Cathay Pacific will honour first-class airfares sold at economy-class prices, it said today, as a handful of lucky passengers booked tickets for a fraction of the normal price.
Tickets worth up to £15,000 from Vietnam to New York were sold for just £1,300, which works out at just £0.15 per mile. The typical rate is £1.66 per mile.
A technical glitch saw several thousand first-class and business-class tickets sold for economy-class prices on the airline's website on 1 January.
The airline today confirmed that it would honour the mis-sold tickets as a new year treat.
Vincent Lee Chun-fai, an IT professional based in New York, spent HK$12,921 (£1,303) on a first-class flight from Da Nang in Vietnam to New York, said The South China Morning Post. Booked today, for travel in March, the same journey would cost around HK$147,500.
This isn't the first time that technical problems have resulted in huge costs to airlines that decide to honour their mistakes.

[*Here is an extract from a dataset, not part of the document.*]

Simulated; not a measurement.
{"material": "amorphous Al₇₄B₁₂Ti₉Ca₅ oxide", "family": "silicate glasses and oxynitrides", "design": {"base": "Al", "second": "B", "second_percent": 12, "third": "Ca", "third_percent": 5, "fourth": "Ti", "fourth_percent": 9, "nitrogen": 0}, "nominal_atomic_percent": {"Al": 29.37, "B": 4.76, "Ca": 1.98, "O": 60.32, "Ti": 3.57}, "method": "One cell of this glass, which learned potentials quenched from the melt and DFT then relaxed. One cell's values scatter about the glass's. Springs kept the hot anions from pairing. So fast a quench leaves more disorder than a real glass has, and the composition may really crystallise or unmix. VASP then calculated the cells in r²SCAN+rVV10 at one k-point, without spin. A cell counts as relaxed if no force is over 0.15 eV/Å. A learned potential proposes how the ions follow a strain or a field, and directions in which it slides are pinned. That can leave one cell's modulus a fifth too high. The moduli are Voigt's averages, an upper bound. Neighbours are counted within 1.32 times the cation's usual distance to its three nearest anions, and their means are over the cations. The mean bond length averages each kind of bond's median. The formation energy is from the elements' crystals and molecules, whose runs had their own cutoff and k-meshes, with no correction. The electrons' responses are plain r²SCAN's. The spectrum is of independent electrons on a finer mesh, with the empty bands raised by HSE06's shift. Tauc's line is fitted where α is 30,000 to 200,000 per cm, and no gap is given where it ends well below the cells' lowest transitions. The index is at 633 nm, from ε∞ in a finite field, with that spectrum's dispersion.", "check_against_measurements": {"summary": "Against measurements on dense films and bulk glasses of oxides and oxynitrides, this method's mean error, and its root-mean-square error in a change, were: density 1% low and 5% (45 cases); Young's modulus 18% low and 21% (29 cases); index 1% high and 3% (34 cases); dielectric constant κ 3% low and 37% (76 cases); Tauc gap 13% low and 23% (31 cases, and 1 with no value). Over amorphous materials of all sorts, they were 1% high and 2% for 50 bond lengths, and 1% high and 13% for 53 coordination numbers. No formation energy or thermal conductivity was compared.", "properties": {"density": {"bar": "met", "least_change_taken_as_resolved": "12%"}, "Young's modulus": {"bar": "missed, with an error in a change of 21% (23% among films), against a bar of 11% and 64% for predicting no change", "least_change_taken_as_resolved": "26%"}, "refractive index": {"bar": "missed, with an error in a change of 4.1% among films, against a bar of 3.5% and 19% for predicting no change", "least_change_taken_as_resolved": "7%"}, "dielectric constant κ": {"bar": "missed, with an error in a change of 37% (45% among films), against a bar of 15% and 90% for predicting no change", "least_change_taken_as_resolved": "45%"}, "Tauc gap": {"bar": "missed, with an error in a change of 23%, against a bar of 9% and 39% for predicting no change", "least_change_taken_as_resolved": "26%"}, "mean bond length": {"bar": "missed, with an error in a change of 2.7% among films, against a bar of 2% and 22% for predicting no change", "least_change_taken_as_resolved": "4%"}, "mean coordination number": {"bar": "missed, with an error in a change of 13% (15% among films), against a bar of 10% and 69% for predicting no change", "least_change_taken_as_resolved": "17%"}}}, "atoms_in_the_cell": {"Al": 29, "B": 5, "Ca": 2, "O": 61, "Ti": 4}, "density_g_per_cm3": 3.128, "youngs_modulus_gpa": 127.616, "mean_coordination": 4.625, "mean_bond_length_angstrom": 1.838, "formation_energy_ev_per_atom": -3.155, "static_dielectric_constant": 8.511, "refractive_index": 1.733, "tauc_gap_ev": 4.086, "bulk_modulus_gpa": 96.707, "shear_modulus_gpa": 49.848, "electronic_dielectric_constant": 2.941, "hse06_gap_between_levels_at_gamma_ev": 4.69, "failures": [], "structure_from_the_learned_potential": {"cubic_cell_side_angstrom": 10.367, "positions_angstrom": {"Al": [[7.804, 7.741, 2.382], [0.411, 0.49, 4.732], [4.144, 1.799, 1.296], [4.746, 9.479, 9.937], [5.66, 3.178, 8.832], [9.792, 5.622, 6.151], [8.833, 0.156, 6.408], [2.337, 3.682, 6.162], [5.952, 5.945, 8.031], [9.795, 7.025, 9.716], [0.555, 4.61, 3.64], [2.521, 6.721, 4.861], [2.908, 9.749, 5.616], [5.579, 3.752, 2.798], [9.891, 9.723, 9.35], [5.393, 3.06, 6.019], [0.436, 1.878, 9.633], [7.075, 8.209, 10.14], [3.698, 5.59, 2.278], [2.222, 9.459, 8.653], [7.606, 0.862, 9.357], [7.488, 7.84, 6.835], [1.392, 6.892, 1.763], [2.938, 3.831, 9.871], [0.437, 8.126, 6.724], [6.872, 5.192, 0.878], [2.897, 2.49, 3.783], [3.777, 6.966, 10.264], [6.056, 0.161, 5.414]], "B": [[10.306, 9.018, 2.597], [10.055, 4.603, 0.967], [4.397, 0.733, 7.568], [3.447, 5.429, 7.596], [0.552, 3.104, 7.358]], "Ca": [[8.208, 3.155, 4.686], [2.745, 9.622, 2.467]], "O": [[4.483, 0.009, 6.337], [0.21, 5.953, 0.707], [4.436, 2.86, 10.197], [3.719, 3.857, 2.786], [7.04, 7.335, 8.484], [3.815, 0.1, 8.625], [1.584, 2.288, 7.1], [8.041, 1.344, 2.839], [6.546, 4.811, 9.505], [2.99, 4.267, 8.149], [6.564, 1.803, 5.592], [6.145, 6.741, 6.309], [3.134, 7.249, 1.664], [8.344, 4.493, 6.783], [9.309, 8.235, 3.023], [10.243, 9.581, 5.899], [0.809, 8.521, 1.61], [9.458, 1.468, 5.407], [9.127, 3.952, 0.194], [7.753, 6.687, 0.923], [4.62, 0.079, 1.056], [8.9, 8.514, 10.135], [9.11, 7.277, 6.581], [5.736, 10.011, 3.803], [9.96, 2.782, 8.295], [7.063, 9.123, 1.548], [4.101, 6.249, 3.995], [2.836, 8.439, 4.497], [3.78, 2.879, 5.37], [3.059, 8.523, 9.82], [2.171, 0.742, 4.779], [4.177, 6.335, 8.373], [9.515, 5.018, 4.516], [5.586, 4.276, 7.339], [0.978, 6.737, 5.794], [1.564, 2.942, 10.286], [9.366, 5.694, 8.736], [6.935, 1.463, 0.594], [7.301, 3.815, 1.984], [6.453, 9.841, 9.352], [1.642, 5.977, 3.264], [0.626, 4.345, 6.771], [3.156, 5.504, 6.252], [2.756, 1.513, 2.307], [1.056, 0.247, 9.287], [10.355, 3.969, 2.119], [8.793, 0.101, 8.16], [5.392, 2.024, 2.554], [5.333, 7.789, 0.008], [7.332, 9.515, 6.152], [7.3, 2.481, 8.686], [5.441, 5.359, 1.886], [9.336, 1.113, 0.027], [6.047, 4.205, 4.522], [4.922, 1.954, 7.639], [0.309, 10.211, 3.11], [1.558, 3.462, 4.47], [6.938, 7.006, 3.69], [0.433, 8.193, 8.638], [3.174, 5.322, 0.375], [2.116, 9.016, 6.985]], "Ti": [[5.799, 6.093, 4.612], [6.4, 0.331, 2.277], [8.505, 4.121, 8.509], [8.318, 2.3, 1.361]]}}, "structure_relaxed_by_dft": {"cubic_cell_side_angstrom": 10.343, "positions_angstrom": {"Al": [[7.79, 7.717, 2.386], [0.428, 0.515, 4.723], [4.128, 1.799, 1.29], [4.731, 9.453, 9.908], [5.643, 3.177, 8.814], [9.765, 5.618, 6.139], [8.816, 0.177, 6.386], [2.335, 3.67, 6.158], [5.943, 5.94, 8.017], [9.784, 7.005, 9.683], [0.554, 4.595, 3.631], [2.519, 6.703, 4.846], [2.921, 9.722, 5.603], [5.558, 3.744, 2.798], [9.868, 9.704, 9.337], [5.388, 3.056, 6.005], [0.424, 1.873, 9.606], [7.066, 8.185, 10.121], [3.691, 5.572, 2.277], [2.202, 9.421, 8.639], [7.582, 0.858, 9.329], [7.471, 7.835, 6.823], [1.406, 6.871, 1.749], [2.905, 3.828, 9.846], [0.44, 8.115, 6.698], [6.877, 5.161, 0.882], [2.886, 2.47, 3.778], [3.774, 6.948, 10.249], [6.044, 0.158, 5.392]], "B": [[10.285, 9.013, 2.602], [10.033, 4.589, 0.959], [4.391, 0.729, 7.555], [3.436, 5.422, 7.576], [0.535, 3.074, 7.321]], "Ca": [[8.191, 3.159, 4.652], [2.767, 9.59, 2.464]], "O": [[4.483, 0.006, 6.323], [0.214, 5.94, 0.7], [4.41, 2.865, 10.172], [3.703, 3.844, 2.789], [7.045, 7.313, 8.472], [3.798, 0.098, 8.609], [1.577, 2.263, 7.079], [8.01, 1.315, 2.839], [6.536, 4.8, 9.484], [2.962, 4.257, 8.122], [6.558, 1.798, 5.575], [6.125, 6.747, 6.308], [3.15, 7.237, 1.674], [8.308, 4.491, 6.762], [9.283, 8.23, 3.032], [10.225, 9.573, 5.874], [0.821, 8.501, 1.623], [9.451, 1.495, 5.398], [9.081, 3.947, 0.199], [7.74, 6.666, 0.93], [4.621, 0.083, 1.049], [8.885, 8.489, 10.112], [9.09, 7.271, 6.568], [5.684, 9.975, 3.791], [9.92, 2.766, 8.27], [7.051, 9.095, 1.543], [4.097, 6.228, 3.982], [2.835, 8.416, 4.485], [3.774, 2.875, 5.36], [3.05, 8.501, 9.811], [2.193, 0.744, 4.764], [4.168, 6.322, 8.364], [9.489, 5.023, 4.498], [5.565, 4.276, 7.321], [0.979, 6.718, 5.783], [1.525, 2.958, 10.272], [9.38, 5.668, 8.699], [6.909, 1.461, 0.594], [7.29, 3.795, 2.005], [6.435, 9.819, 9.326], [1.647, 5.954, 3.252], [0.614, 4.322, 6.739], [3.153, 5.501, 6.229], [2.741, 1.506, 2.292], [1.056, 0.251, 9.275], [10.332, 3.958, 2.113], [8.775, 0.1, 8.137], [5.376, 2.017, 2.549], [5.327, 7.771, 0.01], [7.323, 9.5, 6.127], [7.28, 2.478, 8.67], [5.422, 5.323, 1.851], [9.306, 1.103, 0.024], [6.029, 4.193, 4.519], [4.918, 1.953, 7.627], [0.306, 10.217, 3.103], [1.546, 3.441, 4.462], [6.913, 6.973, 3.678], [0.448, 8.177, 8.614], [3.133, 5.318, 0.374], [2.118, 8.998, 6.966]], "Ti": [[5.779, 6.078, 4.622], [6.37, 0.319, 2.271], [8.483, 4.113, 8.487], [8.295, 2.279, 1.364]]}}, "run_times": ["melt and quench on the learned potential PET-MAD-S 1.6 (with VASP's single points, to correct its pressure), 6 runs (98 to 101 atoms): 5,661 to 6,335 s each on 4 vCPUs (AMD EPYC).", "r²SCAN+rVV10 relaxation in VASP, 6 runs (98 to 101 atoms): 235 to 628 s each on 16 vCPUs (AMD EPYC, Intel Xeon).", "r²SCAN response to a field in VASP, 4 runs (98 to 101 atoms): 708 to 2,012 s each on 16 vCPUs (AMD EPYC, Intel Xeon).", "r²SCAN+rVV10 force constants in VASP, 4 runs (98 to 101 atoms): 429 to 602 s each on 16 vCPUs (AMD EPYC, Intel Xeon).", "r²SCAN+rVV10 elastic constants in VASP, 6 runs (98 to 101 atoms): 817 to 1,537 s each on 16 vCPUs (AMD EPYC, Intel Xeon).", "HSE06 levels in VASP, 4 runs (98 to 101 atoms): 142 to 183 s each on 16 vCPUs (AMD EPYC, Intel Xeon).", "r²SCAN optical spectrum in VASP, 4 runs (98 to 101 atoms): 524 to 759 s each on 16 vCPUs (AMD EPYC, Intel Xeon)."]}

In August 2018, Hong Kong Airlines accidentally sold round-trip business-class tickets between Los Angeles and various Asian cities for just US$560 (£444) and permitted travel on those tickets.
Compare this to the decision by British Airways in June 2018. The airline chose not to honour tickets from the UK to destinations including Dubai and Tel Aviv, which it mistakenly sold for just £1.